We circumnavigated Iceland in a clockwise direction, calling on successive days at Reykjavik, Grundarfjordur, Isafjordur and Akureyri. At each of these places we disembarked and took an excursion led by a local guide.
At Grundarfjordur, I took the Snaefellsnes national park coach tour. Our guide was a smartly dressed, highly educated Icelandic woman who spoke better English than me, albeit more slowly and methodically. Her commentary revealed a comfortableness with contemporary discourses on geopolitics, ecology, economics, culture and technology. Though because we were British, renowned for our philistinism, and willing to laugh at anything, even if it isn’t funny, she tried to keep things simple, and even attempted one or two laboured witticisms of her own. She was of a conservative cast of mind, and when she made this explicit, such as when expressing her profound admiration for the simplicity of her grandparents’ frugal and pious existence, and for old Icelandic culture in general, she coloured a little.

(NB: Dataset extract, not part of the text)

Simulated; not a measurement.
{"formula": "Bi2MgMnO6", "space_group": "R3", "property": "dielectric response", "method": {"name": "r²SCAN+U (U = 1.7 eV on Mn) finite displacements for the vibrations and the Born charges, by forces and Berry phases, and HSE06 perturbation theory for the electronic permittivity, at 0 K, in its magnetic order and averaged over that order's domains", "program": "dft", "known_error": "In our tests of this method on magnetic insulators in which HSE06 gave a value, most of them with a U, the electronic permittivity was typically 5% from the measured one (12 crystals, whose mean errors reached 10%), and the static one typically 7% (15, many measured at room temperature, whose mean errors reached 21%)."}, "notes": ["Perturbation theory here doesn't take r²SCAN with spin, so the electronic permittivity is HSE06's, on the same structure.", "r²SCAN can greatly overstate the polar distortion of a salt of Pb or Bi, and the frequencies and the static permittivity may then be well off.", "The indices and the reflectance, at normal incidence, hold well below the gap and above the vibrations, and the polarisability is by Clausius and Mossotti's relation. A single permittivity is a mean over directions, and the single index and the reflectance follow from the mean electronic permittivity. The principal indices are listed lowest first, and the birefringence is their spread.", "Tensors have x along a and y in the plane of a and b, and a Born tensor is that of the atom at its site's listed position, with a row for each direction of the field. An element's sites are numbered in the structure's order.", "The listed frequencies are harmonic, at Γ and transverse, with each degenerate set given once. Stability away from Γ wasn't calculated.", "The static permittivity is for a cell that keeps its shape, so it leaves out any part from a piezoelectric strain.", "The values leave out spin–orbit coupling.", "The remaining notes are on the crystal's structure and ground state.", "In our tests on oxides, the gap in r²SCAN with a U missed measured ones by 0.5 eV on average, and was about as often too wide as too narrow.", "r²SCAN+U can choose the wrong magnetic order, or give one to a crystal that really has none."], "values": {"static_permittivity": 39.9, "electronic_permittivity": 6.03, "ionic_permittivity": 33.9, "refractive_index": 2.46, "principal_refractive_indices": [2.413, 2.476, 2.476], "birefringence": 0.063, "reflectance_below_the_gap": 0.177, "electronic_polarisability_Å3_per_formula_unit": 17.9, "static_permittivity_tensor": [[46.7, 0, 0], [0, 46.7, 0], [0, 0, 26.4]], "electronic_permittivity_tensor": [[6.13, 0, 0], [0, 6.13, 0], [0, 0, 5.82]], "born_charges_e": [{"site": "Bi1", "mean": 4.74, "tensor": [[5.31, -0.41, 0], [0.41, 5.31, 0], [0, 0, 3.61]]}, {"site": "Bi2", "mean": 4.76, "tensor": [[4.51, 0.14, 0], [-0.14, 4.51, 0], [0, 0, 5.27]]}, {"site": "Mg", "mean": 2.62, "tensor": [[2.63, 0.25, 0], [-0.25, 2.63, 0], [0, 0, 2.59]]}, {"site": "Mn", "mean": 3.69, "tensor": [[3.73, 0.52, 0], [-0.52, 3.73, 0], [0, 0, 3.62]]}, {"site": "O1", "mean": -2.68, "tensor": [[-2.92, 0.4, 0.24], [0.37, -2.76, 0.67], [0.08, 0.8, -2.37]]}, {"site": "O2", "mean": -2.58, "tensor": [[-2.53, -0.69, 0.27], [-0.32, -2.56, -0.07], [0.37, -0.16, -2.66]]}], "infrared_active_frequencies_cm-1": [80, 116, 137, 159, 245, 252, 317, 332, 338, 350, 392, 408, 425, 457, 505, 561, 567, 682], "permittivity_that_each_adds": [9.6, 0.02, 12.9, 4.71, 0.06, 0.01, 0.32, 2.41, 0.97, 0.28, 0.15, 0.92, 0.52, 0.08, 0.19, 0.22, 0.53, 0.0], "other_optical_frequencies_cm-1": [], "highest_polar_longitudinal_frequency_cm-1": 684}, "structure": {"cell": {"a": 5.511, "c": 13.634}, "sites": [["Bi", "3a", 0, 0, 0], ["Bi", "3a", 0, 0, 0.4987], ["Mg", "3a", 0, 0, 0.225], ["Mn", "3a", 0, 0, 0.7172], ["O", "9b", 0.1075, 0.773, 0.789], ["O", "9b", 0.1162, 0.3635, 0.2947]], "relaxed_in": "r²SCAN+U (U = 1.7 eV on Mn)", "starting_structure": "a calculated one, made by putting other elements into a structure from the Materials Project or the Crystallography Open Database and relaxing it with the learned potential PET-OMat"}, "ground_state": {"method": "r²SCAN+U", "program": "dft", "energy_above_hull_meV_per_atom": 11, "magnetic_order": "antiferromagnetic"}, "notes_on_the_results": {"notes": ["Of the 33.9 that the ions add to the mean permittivity, 12.9 comes from the vibration at 137 cm⁻¹ (kinetic energy 41% O, 40% Bi and 15% Mn), 9.60 from that at 80 cm⁻¹ (85% Bi) and 4.71 from that at 159 cm⁻¹ (58% O, 22% Bi and 15% Mn). The polar vibrations' mean frequency, weighted by what each adds and taken over inverse squares, is 118 cm⁻¹.", "The lowest optical vibration's kinetic energy is 85% Bi, and the highest one's 99% O.", "For comparison, the crystal was relaxed again and calculated wholly in PBEsol, with a U of 3.9 eV on Mn. Its volume there is 0.9% smaller. Its gap on the k-mesh is then 1.54 eV. That gives a mean electronic permittivity of 7.38 and a static one of 38.8, with the lowest vibration at 84 cm⁻¹. That relaxation, and any run in PBEsol with phonons or Berry phases, count in this record's times, but not in its values."]}, "run_times": {"this_property": ["r²SCAN+U finite-difference Γ-point phonons with their ground state (20 atoms, 64 k-points, spin-polarised): 11 min on 16 vCPUs (AMD EPYC).", "r²SCAN+U single point with Berry-phase polarisation, 61 runs (20 atoms, 144 k-points, spin-polarised): 24 to 84 s each on 16 vCPUs, summing to 39 min.", "HSE06 single point (20 atoms, 24 k-points, spin-polarised): 35 s on 16 vCPUs (AMD EPYC).", "HSE06 DFPT permittivity and Born charges with their ground state (20 atoms, 24 k-points, further k-points of its own for the field's response, spin-polarised): 13 min on 32 vCPUs (Intel Xeon).", "PBEsol+U single point (20 atoms, 36 k-points, spin-polarised): 27 s on 4 vCPUs (AMD EPYC).", "PBEsol+U single point (20 atoms, 150 k-points, spin-polarised): 37 s on 16 vCPUs (AMD EPYC).", "PBEsol+U relaxation (20 atoms, 36 k-points, spin-polarised, 6 steps): 16 s on 16 vCPUs (AMD EPYC).", "PBEsol+U single point with band energies, 2 runs (20 atoms, 150 k-points, spin-polarised): 27 s (bands at 28 k-points) and 55 s (bands at 152 k-points) on 16 vCPUs (AMD EPYC).", "PBEsol+U DFPT Γ-point phonons, permittivity and Born charges with their ground state (20 atoms, 64 k-points, further k-points of its own for the field's response, spin-polarised): 2.4 min on 16 vCPUs (AMD EPYC).", "Together these used 22 vCPU-hours."]}}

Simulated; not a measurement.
{"formula": "MgCd2ZnSe4", "space_group": "I-4", "property": "infrared spectrum", "method": {"name": "r²SCAN+rVV10, from the harmonic vibrations at Γ and the Born charges, with the response to a field in r²SCAN", "program": "dft", "known_error": "In our tests of r²SCAN on 200 measured infrared and Raman lines of 41 crystals, half of the frequencies were within 1.6% and nine in ten within 7%, soft ones worst, but no intensity was compared with a measurement."}, "notes": ["By symmetry, the optical modes are 3A, seen in Raman spectra alone; and 6B + 6E, seen in both Raman and infrared spectra.", "The lines are at their harmonic, transverse frequencies. Stability away from Γ wasn't calculated. Only some are described one by one, mostly the strongest. Intensities are areas, averaged over directions and for a mole of the formula as it's written. A relative one has the largest as 100. Brackets give the direction of the field that is absorbed. Only the main shares of the kinetic energy are given. A line with no motion named may still stretch bonds.", "The remaining notes are on the crystal's structure and ground state.", "The gap in r²SCAN+rVV10 is typically 20 to 30% too narrow, by our tests."], "values": {"infrared_active_lines": 12, "strongest_line_cm-1": 283, "its_intensity_km_per_mol": 410, "total_intensity_km_per_mol": 1528, "highest_polar_longitudinal_frequency_cm-1": 313, "lines": [{"frequency_cm-1": 50, "symmetry": "E (⊥ c)", "relative_intensity": 0, "raman_active": true, "kinetic_energy": "Cd 60%, Se 32%"}, {"frequency_cm-1": 84, "symmetry": "E (⊥ c)", "relative_intensity": 2, "raman_active": true, "kinetic_energy": "Se 47%, Zn 25%, Cd 19%"}, {"frequency_cm-1": 157, "symmetry": "E (⊥ c)", "relative_intensity": 38, "raman_active": true, "kinetic_energy": "Cd 52%, Se 31%"}, {"frequency_cm-1": 172, "symmetry": "B (∥ c)", "relative_intensity": 28, "raman_active": true, "kinetic_energy": "Se 43%, Cd 35%, Zn 21%"}, {"frequency_cm-1": 181, "symmetry": "E (⊥ c)", "relative_intensity": 53, "raman_active": true, "kinetic_energy": "Se 65%, Cd 30%"}, {"frequency_cm-1": 183, "symmetry": "B (∥ c)", "relative_intensity": 29, "raman_active": true, "kinetic_energy": "Se 66%, Cd 31%"}, {"frequency_cm-1": 200, "symmetry": "E (⊥ c)", "relative_intensity": 55, "raman_active": true, "kinetic_energy": "Se 56%, Zn 41%", "motion": "stretches Zn–Se"}, {"frequency_cm-1": 210, "symmetry": "B (∥ c)", "relative_intensity": 16, "raman_active": true, "kinetic_energy": "Se 58%, Zn 41%", "motion": "stretches Zn–Se"}, {"frequency_cm-1": 283, "symmetry": "E (⊥ c)", "relative_intensity": 100, "raman_active": true, "kinetic_energy": "Mg 81%, Se 19%", "motion": "stretches Mg–Se"}, {"frequency_cm-1": 296, "symmetry": "B (∥ c)", "relative_intensity": 50, "raman_active": true, "kinetic_energy": "Mg 81%, Se 18%", "motion": "stretches Mg–Se"}], "all_absorbing_lines_cm-1": [50, 61, 70, 84, 157, 172, 181, 183, 200, 210, 283, 296], "their_relative_intensities": [0, 0, 2, 2, 38, 28, 53, 29, 55, 16, 100, 50]}, "structure": {"cell": {"a": 5.947, "c": 11.84}, "sites": [["Mg", "2a", 0, 0, 0], ["Cd", "2b", 0, 0, 0.5], ["Cd", "2c", 0, 0.5, 0.25], ["Zn", "2d", 0, 0.5, 0.75], ["Se", "8g", 0.2298, 0.258, 0.8716]], "relaxed_in": "r²SCAN+rVV10", "starting_structure": "a calculated one from the Open Quantum Materials Database"}, "ground_state": {"method": "r²SCAN+rVV10", "program": "dft", "energy_above_hull_meV_per_atom": 12, "magnetic_order": "none"}, "notes_on_the_results": {"notes": ["The Born charges, as means over directions and each element's atoms, are 1.91 for Mg, 2.18 for Cd, 2.08 for Zn and −2.09 for Se."]}, "run_times": {"this_property": ["r²SCAN+rVV10 finite-difference Γ-point phonons with their ground state (8 atoms, 75 k-points): 3.9 min on 16 vCPUs (AMD EPYC).", "r²SCAN DFPT permittivity and Born charges with their ground state, 2 runs (8 atoms): 3.5 min (75 k-points, 192-point k-mesh for the field's response in a reduced basis) and 6.9 min (245 k-points, 864-point k-mesh for the field's response in a reduced basis) on 16 vCPUs (AMD EPYC).", "Together these used 3.8 vCPU-hours."]}}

She took us first to a tiny, black, wooden church on a lava plain beside the sea. The backdrop was an immense, uninhabited glacial valley. Then she took us to a pretty little harbour at the foot of an extinct volcano where there were placid Icelandic horses in green fields and we were dive-bombed by angry Arctic terns. As we were driving to our next photo stop, our guide casually drew our attention to an apparently random point on a petrified lava flow that we were passing on our left. This, she said, was an elves’ village. She didn’t elaborate. She merely mentioned it in passing. If you were hard of hearing, as many of us were, or not paying attention, or asleep, as many of us were, you would have missed it.